The bear and faun in Morningside Park

August 25, 2008

At the base of one of Morningside Park’s many long, winding stairways sits this bronze statue. Dedicated in 1914, it’s officially known as the Alfred Lincoln Seligman Fountain, named after a New Yorker who died in a car accident in 1912.

I’m not sure if this tender image of a bear and a faun is supposed to depict a mythological scene or if it’s something sculptor Edgar Walter came up with on his own. Either way, it’s sweet and magical. You can see it by entering the park at 114th Street.
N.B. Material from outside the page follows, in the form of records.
Calculated properties

hydroxylated m-ZrO2(-111) slab with 4.5 bridge-bonded OH per nm² of surface, O atom (in C2F3O2; bonded to C, and to Zr of the surface; one of 2 alike) of the adsorbed product of the step OH* + CF3COOH → O2CCF3* + H2O, 0.75 nm⁻² coverage by PBEsol ΔSCF on r²SCAN+rVV10 geometries (remark: not checked against measurements; the product may have lower forms) => chemical shift ΔE_b of the oxygen 1s binding energy relative to oxygen bonded to carbon in CF3COOH vapour -2.36 eV
the aqueous equilibrium [Sn(NH3)(H2O)5]²⁺ ⇌ [Sn(NH3)(OH)(H2O)2]⁺ + 2 H2O + H⁺ by ωB97M-V/SMD//B3LYP-D4 with 12 explicit outer waters (remark: this method missed its lab check; the method's mean absolute error on like measurements is 1.6 log units) => −log K_a at 25 °C 0.8, Δ_rG° at 25 °C 4.5 kJ mol⁻¹
wurtzite-structure Al0.67Sc0.33N with 8.33% of its cation sites occupied by Ga, 0 GPa, one Al28Sc16Ga4N48 quasirandom supercell, spatially uniform +P to −P switching through P6_3/mmc by PBEsol => switched charge density along c divided by two (P_s) 110.2 μC cm⁻²
clean (0001) surface of ruthenium, reaction Hf(NMe2)4 → C8H23HfN4* + H* (by C-H scission; Hf(NMe2)4 = tetrakis(dimethylamido)hafnium) at a full inhibitor layer of thiophene (bound by thiophene → C4H4S*; 2.5 per nm²), less one molecule per cell,, surface cell area 1.57 nm² by rev-vdW-DF2//r²SCAN+rVV10 (remark: not checked against measurements) => saddle-point energy relative to the isolated reactants -0.76 eV, activation energy E_a referenced to the adsorbed state 0.42 eV, ΔE_TS, inhibited minus uninhibited surface, each at its best site 2.07 eV, ΔE, separated reactants → adsorbed products -1.57 eV
gas-phase dissociative electron attachment e⁻ + GaCl(NMe2)2 → Ga(NMe2)2 + Cl⁻ by r²SCAN-D4//ωB97X-D3(BJ) (remark: not checked against measurements) => 0 K thermochemical threshold energy 0.88 eV
clean, distorted cubic TaN(100) surface, surface Ta atom (bonded to 4 N, and to N of the adsorbate; 0.6 Å below the adsorbate-free surface's top heavy atom) beside reacted trisilylamine (split into SiH2 (on N and Ta), 3 × H (on Ta) and H4NSi2 (on N and Ta)), 0.65 nm⁻² coverage by PBEsol ΔSCF on r²SCAN+rVV10 geometries (remark: its lab check passed, but had no case like this; the thin slab distorts; the surface is metastable, as it has a lower form; the slab is probably too thin, so it may be 0.4 eV off; its calibration, in a metal, may not carry over; other products may be lower) => Ta 4f7/2 binding energy (referenced to the Fermi level, calibrated to one measured line) 23.44 eV
bare Cu(111), ordered monolayer of the thiol C11H25NS (R-SH → RS* + ½ H2, R = 11-aminoundecyl), 5.21 molecules per nm², 2 per cell by rev-vdW-DF2 (remark: this kind of calculation missed its lab check; without the metal adatoms that real thiolates bind; such tilts were far too large) => average tilt of the tails away from the perpendicular to the surface 33 °
interstitial hydrogen near the interface between SiO2 and Si(110), 5.2 Å inside a-SiO2 from interface 2, coordinated by 1 O (q = +1) or 1 Si (q = -1) by r2SCAN (remark: one site in one model; a lower state of another sort isn't counted; its depth differs with its charge; the same calculation in HSE06 missed its lab check) => effective correlation energy U (negative for negative-U behavior), charge state 0 -1.22 eV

Ghosts of the Garment District

August 24, 2008

Decades ago, the apparel business began moving overseas, lured by cheap labor. Designers and factories still exist on the Garment District’s grimy streets, but the area isn’t the bustling fashion center it used to be—with men pushing heavy racks of clothes up and down Seventh Avenue all day.
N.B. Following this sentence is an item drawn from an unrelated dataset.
DFT (PBEsol) run on NiMn (space group P4/mmm) finished: mean atomic volume = 11.0 A^3/atom; vs experimental value: volume 11.89 Å³/atom (diffraction)
DFT (PBEsol) run on Ba3PbTa2O9 (space group P63/mmc) finished: mean atomic volume = 16.6 A^3/atom
PBE+U run on NaCrS2O8 (space group C2/m) finished: mean atomic volume = 12.8 A^3/atom
rev-vdW-DF2 run on CuO (space group Cmce) finished: mean atomic volume = 10.3 A^3/atom; vs experimental value: CuO (C2/c): volume 10.11 Å³/atom (diffraction)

However, ghostly reminders of businesses past still linger, like this one, for garter belts:

And children’s coats, plus another ad for a company called Blogg & Littauer:

This last one isn’t part of the apparel industry, but it’s pretty cool: the Protective Ventilator Co. was established in 1869:

Time traveling in Chelsea

August 23, 2008

If you could transport yourself to the corner of Eighth Avenue and 23rd Street in 1933, this is what you’d see. That’s the Grand Opera House, opened in 1868. Eventually the opera house began hosting vaudeville acts and showing movies until its demise in a fire in 1960.

When this photo was taken, Wallace Beery was starring in “Chinatown Nights,” and a night at the Cornish Arms Hotel costs a buck fifty!

Here’s the same corner today, with an unspectacular (okay, ugly) 1960s building taking the place of the gorgeous opera house.

The Cornish Arms Hotel is now the Broadmoor, an apartment building, and the Penn Station South Houses stretch up the block. These high-rises were built in the early 1960s by the International Ladies Garment Workers Union as affordable housing for union members.

Somethin’ sweet in Bushwick

August 23, 2008

In the 1661 it was chartered as the Dutch village of “Boswijck” or “Boswyck,” aka “town in the woods.” By the mid-1800s, it had become Bushwick, part of the new city of Brooklyn. Until World War I, Bushwick was home to a huge German population. Then Italians began moving in, making it one of the city’s biggest Italian neighborhoods by 1950.

There’s not much left of Italian Bushwick these days, but Circo’s Pastry Shop serves as a reminder of when Italian shops and restaurants lined Knickerbocker Avenue. Just think of all the Italian wedding cakes they’ve baked since opening in 1945.

“Fifth Avenue New York”

August 23, 2008

As seen on the facade of the 1920s-era building at 144 Fifth Avenue, near 20th Street. There’s another Fifth Avenue bas relief just like it on the other side of the fire escape.